**Task to carry out**
The lines from the start of the records below through the line containing "E_f -1.57 eV" are to be copied exactly, both ends included, with nothing added.

Stored data
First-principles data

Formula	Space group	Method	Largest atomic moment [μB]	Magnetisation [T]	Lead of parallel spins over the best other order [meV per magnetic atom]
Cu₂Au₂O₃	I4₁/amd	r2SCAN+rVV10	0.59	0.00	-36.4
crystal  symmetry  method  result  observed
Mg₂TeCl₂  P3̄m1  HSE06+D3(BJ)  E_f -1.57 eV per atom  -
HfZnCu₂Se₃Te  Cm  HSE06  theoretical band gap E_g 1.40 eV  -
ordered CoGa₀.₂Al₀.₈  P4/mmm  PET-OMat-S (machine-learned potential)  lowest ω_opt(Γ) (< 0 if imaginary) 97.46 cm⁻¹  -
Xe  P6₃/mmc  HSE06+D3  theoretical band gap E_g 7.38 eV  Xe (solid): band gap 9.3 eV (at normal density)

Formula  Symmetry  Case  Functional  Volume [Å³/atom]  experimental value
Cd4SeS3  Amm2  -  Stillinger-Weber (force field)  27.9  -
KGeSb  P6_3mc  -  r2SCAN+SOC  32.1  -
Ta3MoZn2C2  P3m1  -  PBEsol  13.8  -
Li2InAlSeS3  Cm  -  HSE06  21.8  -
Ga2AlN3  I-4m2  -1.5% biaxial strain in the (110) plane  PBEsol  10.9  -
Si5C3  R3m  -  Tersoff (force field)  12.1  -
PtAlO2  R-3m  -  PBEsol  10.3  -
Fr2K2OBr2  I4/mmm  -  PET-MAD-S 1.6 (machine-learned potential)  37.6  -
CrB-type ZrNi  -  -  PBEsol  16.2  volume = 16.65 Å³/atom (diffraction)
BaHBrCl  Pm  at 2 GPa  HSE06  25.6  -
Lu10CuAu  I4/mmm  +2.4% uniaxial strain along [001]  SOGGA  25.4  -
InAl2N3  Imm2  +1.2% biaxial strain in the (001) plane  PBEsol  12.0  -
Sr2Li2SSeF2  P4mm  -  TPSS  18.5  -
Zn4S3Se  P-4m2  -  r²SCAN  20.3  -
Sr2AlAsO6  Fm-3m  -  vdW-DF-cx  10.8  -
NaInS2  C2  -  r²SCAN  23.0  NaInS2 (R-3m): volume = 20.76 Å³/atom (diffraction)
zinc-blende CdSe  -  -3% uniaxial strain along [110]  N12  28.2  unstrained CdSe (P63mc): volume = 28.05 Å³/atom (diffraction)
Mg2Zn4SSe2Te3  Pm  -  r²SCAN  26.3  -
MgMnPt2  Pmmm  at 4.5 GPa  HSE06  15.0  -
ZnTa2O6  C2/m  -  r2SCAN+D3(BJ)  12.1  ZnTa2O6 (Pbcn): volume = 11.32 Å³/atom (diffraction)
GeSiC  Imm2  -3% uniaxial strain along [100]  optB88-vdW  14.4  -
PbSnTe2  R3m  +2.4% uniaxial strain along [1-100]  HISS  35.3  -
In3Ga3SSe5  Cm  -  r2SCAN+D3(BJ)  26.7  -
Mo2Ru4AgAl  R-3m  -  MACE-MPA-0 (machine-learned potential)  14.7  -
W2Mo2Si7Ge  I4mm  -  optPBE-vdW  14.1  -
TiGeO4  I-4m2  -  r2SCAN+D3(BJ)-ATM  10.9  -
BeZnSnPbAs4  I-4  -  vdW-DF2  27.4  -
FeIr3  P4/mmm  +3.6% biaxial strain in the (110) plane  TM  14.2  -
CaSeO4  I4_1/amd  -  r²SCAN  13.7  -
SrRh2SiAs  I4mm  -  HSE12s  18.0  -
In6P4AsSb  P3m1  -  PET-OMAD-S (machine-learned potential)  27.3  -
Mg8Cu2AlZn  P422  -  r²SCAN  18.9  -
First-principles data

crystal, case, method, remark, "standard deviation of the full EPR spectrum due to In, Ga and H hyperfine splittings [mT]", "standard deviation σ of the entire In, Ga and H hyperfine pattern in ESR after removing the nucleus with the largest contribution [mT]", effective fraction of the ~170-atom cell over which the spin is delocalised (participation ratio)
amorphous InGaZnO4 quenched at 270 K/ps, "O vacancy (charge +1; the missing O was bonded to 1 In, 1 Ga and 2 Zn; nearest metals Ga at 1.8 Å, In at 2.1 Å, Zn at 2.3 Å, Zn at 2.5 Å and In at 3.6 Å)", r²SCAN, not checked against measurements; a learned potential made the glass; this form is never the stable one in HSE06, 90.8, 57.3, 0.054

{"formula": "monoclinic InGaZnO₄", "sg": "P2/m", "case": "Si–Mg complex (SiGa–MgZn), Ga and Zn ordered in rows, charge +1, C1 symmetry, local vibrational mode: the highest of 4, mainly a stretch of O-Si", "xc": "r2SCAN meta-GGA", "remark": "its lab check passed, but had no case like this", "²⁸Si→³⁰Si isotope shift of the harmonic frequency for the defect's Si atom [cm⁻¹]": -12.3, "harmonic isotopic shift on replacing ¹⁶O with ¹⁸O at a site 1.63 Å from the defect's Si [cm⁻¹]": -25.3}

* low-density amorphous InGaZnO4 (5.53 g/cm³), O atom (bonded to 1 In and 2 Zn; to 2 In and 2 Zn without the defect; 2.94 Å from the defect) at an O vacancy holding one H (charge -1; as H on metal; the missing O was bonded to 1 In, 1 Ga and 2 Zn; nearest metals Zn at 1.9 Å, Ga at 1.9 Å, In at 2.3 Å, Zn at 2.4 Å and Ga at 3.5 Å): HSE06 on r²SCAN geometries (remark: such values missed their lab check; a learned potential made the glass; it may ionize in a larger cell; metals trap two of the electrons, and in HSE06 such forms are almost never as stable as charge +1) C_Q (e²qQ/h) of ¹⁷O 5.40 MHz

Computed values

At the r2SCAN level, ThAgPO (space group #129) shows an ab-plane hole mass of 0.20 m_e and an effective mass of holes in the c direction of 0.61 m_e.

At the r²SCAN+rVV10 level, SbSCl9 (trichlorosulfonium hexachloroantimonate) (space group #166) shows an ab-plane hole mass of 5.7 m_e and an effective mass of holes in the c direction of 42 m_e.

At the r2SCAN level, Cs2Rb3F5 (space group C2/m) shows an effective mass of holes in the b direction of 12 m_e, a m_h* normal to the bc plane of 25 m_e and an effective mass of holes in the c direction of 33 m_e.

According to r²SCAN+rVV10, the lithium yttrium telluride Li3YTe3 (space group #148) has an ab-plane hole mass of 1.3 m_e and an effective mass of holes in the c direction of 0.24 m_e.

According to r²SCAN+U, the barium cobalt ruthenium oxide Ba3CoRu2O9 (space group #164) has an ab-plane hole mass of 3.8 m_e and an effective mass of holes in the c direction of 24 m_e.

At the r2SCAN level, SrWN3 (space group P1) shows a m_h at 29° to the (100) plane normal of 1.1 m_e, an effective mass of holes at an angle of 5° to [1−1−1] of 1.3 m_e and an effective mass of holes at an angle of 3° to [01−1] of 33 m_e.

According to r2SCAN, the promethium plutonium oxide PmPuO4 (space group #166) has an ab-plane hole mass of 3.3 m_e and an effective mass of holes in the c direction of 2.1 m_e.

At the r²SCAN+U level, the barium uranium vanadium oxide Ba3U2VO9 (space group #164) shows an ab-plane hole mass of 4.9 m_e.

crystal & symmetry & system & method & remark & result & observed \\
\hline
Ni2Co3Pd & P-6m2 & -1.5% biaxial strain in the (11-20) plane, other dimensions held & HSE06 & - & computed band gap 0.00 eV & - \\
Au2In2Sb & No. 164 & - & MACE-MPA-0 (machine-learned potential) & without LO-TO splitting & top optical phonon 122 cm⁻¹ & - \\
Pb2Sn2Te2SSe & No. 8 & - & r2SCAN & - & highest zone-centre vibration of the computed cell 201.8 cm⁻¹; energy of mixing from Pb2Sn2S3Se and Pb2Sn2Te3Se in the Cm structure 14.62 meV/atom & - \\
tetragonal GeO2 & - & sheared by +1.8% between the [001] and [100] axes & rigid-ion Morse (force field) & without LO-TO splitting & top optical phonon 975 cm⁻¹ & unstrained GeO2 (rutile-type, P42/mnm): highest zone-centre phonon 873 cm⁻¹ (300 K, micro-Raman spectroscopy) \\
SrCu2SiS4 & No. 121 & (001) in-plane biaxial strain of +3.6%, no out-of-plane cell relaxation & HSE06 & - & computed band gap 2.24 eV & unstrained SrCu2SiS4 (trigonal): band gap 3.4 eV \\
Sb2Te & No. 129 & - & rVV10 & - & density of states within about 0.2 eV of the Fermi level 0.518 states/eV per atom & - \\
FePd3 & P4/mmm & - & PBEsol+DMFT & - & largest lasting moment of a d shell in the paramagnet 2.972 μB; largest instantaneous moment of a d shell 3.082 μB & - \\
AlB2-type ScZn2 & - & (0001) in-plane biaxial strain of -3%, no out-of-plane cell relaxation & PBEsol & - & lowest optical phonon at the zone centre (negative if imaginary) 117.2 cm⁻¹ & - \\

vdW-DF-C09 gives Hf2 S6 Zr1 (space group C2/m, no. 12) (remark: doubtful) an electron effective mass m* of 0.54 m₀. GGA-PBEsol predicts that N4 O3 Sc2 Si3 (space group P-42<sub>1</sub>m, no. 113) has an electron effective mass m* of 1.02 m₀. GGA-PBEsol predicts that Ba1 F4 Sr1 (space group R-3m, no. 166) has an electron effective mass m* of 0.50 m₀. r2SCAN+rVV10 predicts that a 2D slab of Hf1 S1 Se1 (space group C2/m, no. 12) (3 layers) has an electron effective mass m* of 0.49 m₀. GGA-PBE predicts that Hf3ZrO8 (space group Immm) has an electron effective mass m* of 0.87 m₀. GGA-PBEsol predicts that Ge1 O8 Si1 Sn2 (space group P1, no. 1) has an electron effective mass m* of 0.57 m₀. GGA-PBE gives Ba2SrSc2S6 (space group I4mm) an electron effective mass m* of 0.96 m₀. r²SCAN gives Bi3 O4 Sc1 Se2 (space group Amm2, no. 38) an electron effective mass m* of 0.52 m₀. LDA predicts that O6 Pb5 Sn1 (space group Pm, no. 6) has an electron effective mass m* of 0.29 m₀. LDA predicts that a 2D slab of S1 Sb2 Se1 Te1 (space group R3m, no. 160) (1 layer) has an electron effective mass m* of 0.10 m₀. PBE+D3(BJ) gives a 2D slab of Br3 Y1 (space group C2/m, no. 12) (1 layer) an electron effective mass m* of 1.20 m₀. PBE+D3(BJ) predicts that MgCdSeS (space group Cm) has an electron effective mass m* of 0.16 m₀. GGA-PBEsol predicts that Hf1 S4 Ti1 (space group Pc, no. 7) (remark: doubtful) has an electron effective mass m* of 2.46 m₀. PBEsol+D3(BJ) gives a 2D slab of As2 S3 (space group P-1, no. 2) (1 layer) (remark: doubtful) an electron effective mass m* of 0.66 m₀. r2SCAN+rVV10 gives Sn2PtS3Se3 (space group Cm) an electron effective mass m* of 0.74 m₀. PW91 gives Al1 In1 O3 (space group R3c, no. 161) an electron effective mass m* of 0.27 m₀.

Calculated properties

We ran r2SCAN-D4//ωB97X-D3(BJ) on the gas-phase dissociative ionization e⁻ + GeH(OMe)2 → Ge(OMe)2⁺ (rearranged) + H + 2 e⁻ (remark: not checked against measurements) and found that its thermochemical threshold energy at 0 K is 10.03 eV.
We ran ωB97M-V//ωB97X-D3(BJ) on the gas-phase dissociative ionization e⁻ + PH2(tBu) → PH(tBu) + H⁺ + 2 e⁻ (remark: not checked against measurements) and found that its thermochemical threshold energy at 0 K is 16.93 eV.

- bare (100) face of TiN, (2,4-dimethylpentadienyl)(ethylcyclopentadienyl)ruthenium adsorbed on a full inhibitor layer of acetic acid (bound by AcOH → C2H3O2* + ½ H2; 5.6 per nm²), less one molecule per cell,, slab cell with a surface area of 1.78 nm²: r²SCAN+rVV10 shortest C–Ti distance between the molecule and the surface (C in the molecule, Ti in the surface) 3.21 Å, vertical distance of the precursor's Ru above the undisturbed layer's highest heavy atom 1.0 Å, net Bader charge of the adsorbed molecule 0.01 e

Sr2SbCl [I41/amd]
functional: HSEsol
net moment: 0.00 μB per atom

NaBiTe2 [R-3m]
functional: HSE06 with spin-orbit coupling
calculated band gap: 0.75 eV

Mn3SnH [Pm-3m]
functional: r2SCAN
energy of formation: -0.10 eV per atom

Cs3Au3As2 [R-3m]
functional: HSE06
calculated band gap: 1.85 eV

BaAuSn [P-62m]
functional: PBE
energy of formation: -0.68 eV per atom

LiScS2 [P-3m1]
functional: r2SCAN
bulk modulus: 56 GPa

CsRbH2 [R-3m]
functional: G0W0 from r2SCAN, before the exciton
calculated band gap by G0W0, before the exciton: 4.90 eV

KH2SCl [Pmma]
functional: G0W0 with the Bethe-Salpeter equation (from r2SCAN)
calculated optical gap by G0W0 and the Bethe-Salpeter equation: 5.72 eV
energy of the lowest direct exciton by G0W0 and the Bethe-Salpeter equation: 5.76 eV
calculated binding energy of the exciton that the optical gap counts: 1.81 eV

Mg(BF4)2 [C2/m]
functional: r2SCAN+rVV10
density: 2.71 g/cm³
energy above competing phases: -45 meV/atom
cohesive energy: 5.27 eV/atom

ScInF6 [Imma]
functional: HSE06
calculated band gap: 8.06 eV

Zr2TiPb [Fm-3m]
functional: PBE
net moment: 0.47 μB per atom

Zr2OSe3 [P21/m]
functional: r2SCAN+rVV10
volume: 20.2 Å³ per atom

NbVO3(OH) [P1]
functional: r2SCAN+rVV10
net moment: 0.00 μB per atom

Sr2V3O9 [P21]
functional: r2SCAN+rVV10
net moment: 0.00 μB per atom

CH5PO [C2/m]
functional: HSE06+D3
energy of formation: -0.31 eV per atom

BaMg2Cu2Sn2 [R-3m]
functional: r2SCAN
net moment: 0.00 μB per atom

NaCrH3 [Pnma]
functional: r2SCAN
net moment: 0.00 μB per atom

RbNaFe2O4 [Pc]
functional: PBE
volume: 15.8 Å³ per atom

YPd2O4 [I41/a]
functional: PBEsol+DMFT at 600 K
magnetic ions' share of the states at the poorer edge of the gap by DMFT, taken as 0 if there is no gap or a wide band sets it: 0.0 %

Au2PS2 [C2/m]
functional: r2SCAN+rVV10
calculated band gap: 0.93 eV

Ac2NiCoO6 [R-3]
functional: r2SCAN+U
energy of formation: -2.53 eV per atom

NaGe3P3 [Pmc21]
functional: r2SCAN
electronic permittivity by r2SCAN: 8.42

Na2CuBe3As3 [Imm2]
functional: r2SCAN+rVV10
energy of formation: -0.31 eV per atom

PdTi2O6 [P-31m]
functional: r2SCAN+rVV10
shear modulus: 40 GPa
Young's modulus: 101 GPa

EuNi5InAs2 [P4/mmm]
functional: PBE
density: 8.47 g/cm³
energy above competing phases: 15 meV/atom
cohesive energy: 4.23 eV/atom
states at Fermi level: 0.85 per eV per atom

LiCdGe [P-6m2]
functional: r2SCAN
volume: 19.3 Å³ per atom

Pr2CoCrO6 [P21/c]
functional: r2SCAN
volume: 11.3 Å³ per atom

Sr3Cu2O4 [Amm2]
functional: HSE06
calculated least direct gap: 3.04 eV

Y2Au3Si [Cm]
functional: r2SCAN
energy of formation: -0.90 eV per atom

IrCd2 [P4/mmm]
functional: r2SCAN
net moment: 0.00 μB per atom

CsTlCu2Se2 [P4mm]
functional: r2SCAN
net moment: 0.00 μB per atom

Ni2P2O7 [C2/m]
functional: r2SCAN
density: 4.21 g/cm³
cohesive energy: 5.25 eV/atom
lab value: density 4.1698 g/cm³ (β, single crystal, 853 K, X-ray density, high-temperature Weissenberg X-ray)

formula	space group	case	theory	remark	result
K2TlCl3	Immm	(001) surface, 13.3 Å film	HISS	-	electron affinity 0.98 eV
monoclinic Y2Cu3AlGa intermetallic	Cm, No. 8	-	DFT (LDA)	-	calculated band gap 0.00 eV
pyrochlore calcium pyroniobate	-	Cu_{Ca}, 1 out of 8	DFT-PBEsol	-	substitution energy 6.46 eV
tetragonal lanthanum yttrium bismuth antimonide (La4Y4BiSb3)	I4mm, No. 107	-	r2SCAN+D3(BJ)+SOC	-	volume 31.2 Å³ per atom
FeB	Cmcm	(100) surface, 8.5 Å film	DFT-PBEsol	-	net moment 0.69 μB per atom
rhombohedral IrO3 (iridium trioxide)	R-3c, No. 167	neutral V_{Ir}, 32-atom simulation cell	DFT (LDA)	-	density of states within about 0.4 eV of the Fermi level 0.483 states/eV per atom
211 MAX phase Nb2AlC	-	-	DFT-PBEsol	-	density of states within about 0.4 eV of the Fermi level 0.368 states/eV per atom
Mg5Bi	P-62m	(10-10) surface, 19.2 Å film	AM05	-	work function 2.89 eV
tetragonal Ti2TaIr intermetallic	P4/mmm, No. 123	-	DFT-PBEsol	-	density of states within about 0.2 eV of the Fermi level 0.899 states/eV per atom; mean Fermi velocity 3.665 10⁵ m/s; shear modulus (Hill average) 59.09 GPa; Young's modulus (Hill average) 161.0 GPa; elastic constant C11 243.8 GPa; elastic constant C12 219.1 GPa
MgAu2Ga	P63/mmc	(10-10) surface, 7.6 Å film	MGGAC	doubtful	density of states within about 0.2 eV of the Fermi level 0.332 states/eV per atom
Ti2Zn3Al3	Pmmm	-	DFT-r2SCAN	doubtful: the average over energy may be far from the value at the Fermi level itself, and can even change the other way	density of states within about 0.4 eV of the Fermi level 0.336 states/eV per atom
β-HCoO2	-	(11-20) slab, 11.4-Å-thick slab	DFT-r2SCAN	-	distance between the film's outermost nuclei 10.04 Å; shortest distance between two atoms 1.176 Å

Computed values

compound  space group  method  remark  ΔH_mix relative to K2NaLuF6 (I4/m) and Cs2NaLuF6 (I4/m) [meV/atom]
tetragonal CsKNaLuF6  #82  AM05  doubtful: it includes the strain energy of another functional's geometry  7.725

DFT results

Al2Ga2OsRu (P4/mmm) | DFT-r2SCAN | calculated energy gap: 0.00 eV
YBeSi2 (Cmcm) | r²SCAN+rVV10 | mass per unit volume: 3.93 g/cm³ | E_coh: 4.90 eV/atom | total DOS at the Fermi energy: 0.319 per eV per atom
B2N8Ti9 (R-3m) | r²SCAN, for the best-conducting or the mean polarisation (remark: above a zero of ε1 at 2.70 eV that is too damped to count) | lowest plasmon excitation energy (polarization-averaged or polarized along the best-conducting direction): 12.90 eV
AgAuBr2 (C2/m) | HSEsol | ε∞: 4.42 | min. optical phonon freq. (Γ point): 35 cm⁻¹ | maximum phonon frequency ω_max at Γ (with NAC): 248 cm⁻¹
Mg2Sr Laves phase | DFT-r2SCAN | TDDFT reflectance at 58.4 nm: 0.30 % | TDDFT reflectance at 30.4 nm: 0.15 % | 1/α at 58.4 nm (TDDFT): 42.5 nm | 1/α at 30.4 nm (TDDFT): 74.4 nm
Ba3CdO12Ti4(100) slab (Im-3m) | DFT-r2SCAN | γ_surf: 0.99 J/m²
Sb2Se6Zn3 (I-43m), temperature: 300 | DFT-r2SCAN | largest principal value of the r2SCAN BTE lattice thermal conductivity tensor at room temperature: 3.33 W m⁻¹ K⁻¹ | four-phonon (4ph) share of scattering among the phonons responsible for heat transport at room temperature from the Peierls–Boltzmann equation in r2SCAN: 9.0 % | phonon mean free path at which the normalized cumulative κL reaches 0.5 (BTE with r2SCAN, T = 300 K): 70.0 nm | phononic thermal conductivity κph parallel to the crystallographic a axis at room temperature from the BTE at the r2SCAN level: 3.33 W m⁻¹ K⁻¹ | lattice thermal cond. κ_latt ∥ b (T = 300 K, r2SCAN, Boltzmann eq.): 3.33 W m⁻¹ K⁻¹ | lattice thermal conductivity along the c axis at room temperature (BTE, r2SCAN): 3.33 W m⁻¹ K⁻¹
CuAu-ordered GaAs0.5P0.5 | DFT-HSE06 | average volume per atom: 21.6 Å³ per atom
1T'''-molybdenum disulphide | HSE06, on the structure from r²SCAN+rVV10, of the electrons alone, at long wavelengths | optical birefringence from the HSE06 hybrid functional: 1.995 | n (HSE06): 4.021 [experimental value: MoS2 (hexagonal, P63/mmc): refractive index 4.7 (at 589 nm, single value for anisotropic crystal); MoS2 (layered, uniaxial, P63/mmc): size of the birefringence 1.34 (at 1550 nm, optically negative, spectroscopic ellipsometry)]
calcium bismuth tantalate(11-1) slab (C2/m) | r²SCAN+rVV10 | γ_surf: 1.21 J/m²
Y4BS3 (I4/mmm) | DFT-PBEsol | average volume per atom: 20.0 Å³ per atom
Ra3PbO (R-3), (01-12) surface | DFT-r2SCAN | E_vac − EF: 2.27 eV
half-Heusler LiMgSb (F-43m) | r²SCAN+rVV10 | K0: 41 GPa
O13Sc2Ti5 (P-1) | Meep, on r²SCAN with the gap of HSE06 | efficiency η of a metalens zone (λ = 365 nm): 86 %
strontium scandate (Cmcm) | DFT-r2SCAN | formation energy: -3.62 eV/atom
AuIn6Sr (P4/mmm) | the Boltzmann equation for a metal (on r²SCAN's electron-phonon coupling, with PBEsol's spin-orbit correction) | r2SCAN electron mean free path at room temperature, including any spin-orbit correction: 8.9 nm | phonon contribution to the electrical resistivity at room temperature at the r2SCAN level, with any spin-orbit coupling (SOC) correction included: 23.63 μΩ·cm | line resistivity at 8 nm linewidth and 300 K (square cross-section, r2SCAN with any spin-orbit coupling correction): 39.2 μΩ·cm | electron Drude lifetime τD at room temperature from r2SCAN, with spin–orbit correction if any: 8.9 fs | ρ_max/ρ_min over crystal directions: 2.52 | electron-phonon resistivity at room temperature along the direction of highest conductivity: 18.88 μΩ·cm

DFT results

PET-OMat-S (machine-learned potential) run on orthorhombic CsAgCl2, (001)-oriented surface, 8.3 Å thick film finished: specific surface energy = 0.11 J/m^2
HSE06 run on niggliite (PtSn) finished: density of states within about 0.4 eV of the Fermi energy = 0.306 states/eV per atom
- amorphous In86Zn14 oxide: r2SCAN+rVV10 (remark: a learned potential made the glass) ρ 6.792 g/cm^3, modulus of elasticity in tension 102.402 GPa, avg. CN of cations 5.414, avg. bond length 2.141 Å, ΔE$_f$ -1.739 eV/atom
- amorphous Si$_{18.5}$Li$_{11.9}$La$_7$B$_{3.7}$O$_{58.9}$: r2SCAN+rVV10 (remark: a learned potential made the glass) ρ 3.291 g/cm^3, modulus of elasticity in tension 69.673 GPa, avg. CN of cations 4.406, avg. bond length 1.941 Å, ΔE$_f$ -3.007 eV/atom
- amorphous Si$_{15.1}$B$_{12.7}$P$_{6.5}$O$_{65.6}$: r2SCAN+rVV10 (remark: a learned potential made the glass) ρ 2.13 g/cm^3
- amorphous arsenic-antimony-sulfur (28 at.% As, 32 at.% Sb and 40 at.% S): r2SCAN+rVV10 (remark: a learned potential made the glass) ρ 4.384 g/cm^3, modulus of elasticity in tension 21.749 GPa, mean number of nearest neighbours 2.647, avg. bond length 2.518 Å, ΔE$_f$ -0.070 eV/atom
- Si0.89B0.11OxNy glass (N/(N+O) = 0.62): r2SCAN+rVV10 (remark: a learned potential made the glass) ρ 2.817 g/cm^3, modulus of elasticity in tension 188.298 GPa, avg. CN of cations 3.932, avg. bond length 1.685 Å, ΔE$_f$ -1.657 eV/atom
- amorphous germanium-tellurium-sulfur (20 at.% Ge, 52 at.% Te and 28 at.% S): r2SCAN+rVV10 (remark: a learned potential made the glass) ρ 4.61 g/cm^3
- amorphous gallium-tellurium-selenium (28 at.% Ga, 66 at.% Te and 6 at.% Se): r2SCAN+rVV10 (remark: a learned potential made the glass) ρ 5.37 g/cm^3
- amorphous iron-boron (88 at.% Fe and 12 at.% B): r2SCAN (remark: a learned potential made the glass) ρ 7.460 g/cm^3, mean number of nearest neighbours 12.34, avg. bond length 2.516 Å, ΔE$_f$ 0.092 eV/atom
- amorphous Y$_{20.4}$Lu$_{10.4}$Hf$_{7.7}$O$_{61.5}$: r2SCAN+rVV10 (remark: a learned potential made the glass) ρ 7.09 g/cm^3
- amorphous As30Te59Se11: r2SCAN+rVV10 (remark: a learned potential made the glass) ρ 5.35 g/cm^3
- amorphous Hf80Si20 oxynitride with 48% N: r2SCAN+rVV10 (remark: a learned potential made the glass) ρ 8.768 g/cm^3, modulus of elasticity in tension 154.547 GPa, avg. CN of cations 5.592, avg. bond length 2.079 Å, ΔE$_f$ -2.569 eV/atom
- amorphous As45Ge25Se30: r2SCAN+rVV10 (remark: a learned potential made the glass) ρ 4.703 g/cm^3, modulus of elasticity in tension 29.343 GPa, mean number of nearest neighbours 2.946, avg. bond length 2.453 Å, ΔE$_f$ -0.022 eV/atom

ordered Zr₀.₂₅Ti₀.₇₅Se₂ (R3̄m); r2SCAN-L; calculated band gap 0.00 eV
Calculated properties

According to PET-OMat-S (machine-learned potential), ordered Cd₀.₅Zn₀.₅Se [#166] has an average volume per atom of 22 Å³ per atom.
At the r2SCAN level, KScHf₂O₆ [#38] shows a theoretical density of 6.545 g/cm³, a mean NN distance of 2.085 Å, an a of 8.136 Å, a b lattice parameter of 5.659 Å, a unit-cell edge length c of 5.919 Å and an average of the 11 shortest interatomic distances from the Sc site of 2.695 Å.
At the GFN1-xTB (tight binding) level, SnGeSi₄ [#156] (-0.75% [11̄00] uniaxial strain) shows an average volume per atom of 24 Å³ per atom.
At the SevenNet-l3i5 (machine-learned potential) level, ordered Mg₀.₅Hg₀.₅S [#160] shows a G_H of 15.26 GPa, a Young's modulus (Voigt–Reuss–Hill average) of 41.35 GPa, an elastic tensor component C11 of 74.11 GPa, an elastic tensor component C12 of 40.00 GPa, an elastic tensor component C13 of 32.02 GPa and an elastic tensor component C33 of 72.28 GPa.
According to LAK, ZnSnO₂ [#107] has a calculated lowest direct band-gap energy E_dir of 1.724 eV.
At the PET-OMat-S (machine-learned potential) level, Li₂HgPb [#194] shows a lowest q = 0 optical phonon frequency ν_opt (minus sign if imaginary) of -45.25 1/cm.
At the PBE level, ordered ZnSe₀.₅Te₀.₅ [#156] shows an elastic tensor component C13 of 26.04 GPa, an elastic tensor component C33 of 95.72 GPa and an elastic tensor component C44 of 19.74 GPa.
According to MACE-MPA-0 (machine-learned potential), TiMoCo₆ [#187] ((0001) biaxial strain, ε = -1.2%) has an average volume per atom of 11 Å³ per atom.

**Task solution**
First-principles data

Formula	Space group	Method	Largest atomic moment [μB]	Magnetisation [T]	Lead of parallel spins over the best other order [meV per magnetic atom]
Cu₂Au₂O₃	I4₁/amd	r2SCAN+rVV10	0.59	0.00	-36.4
crystal  symmetry  method  result  observed
Mg₂TeCl₂  P3̄m1  HSE06+D3(BJ)  E_f -1.57 eV per atom  -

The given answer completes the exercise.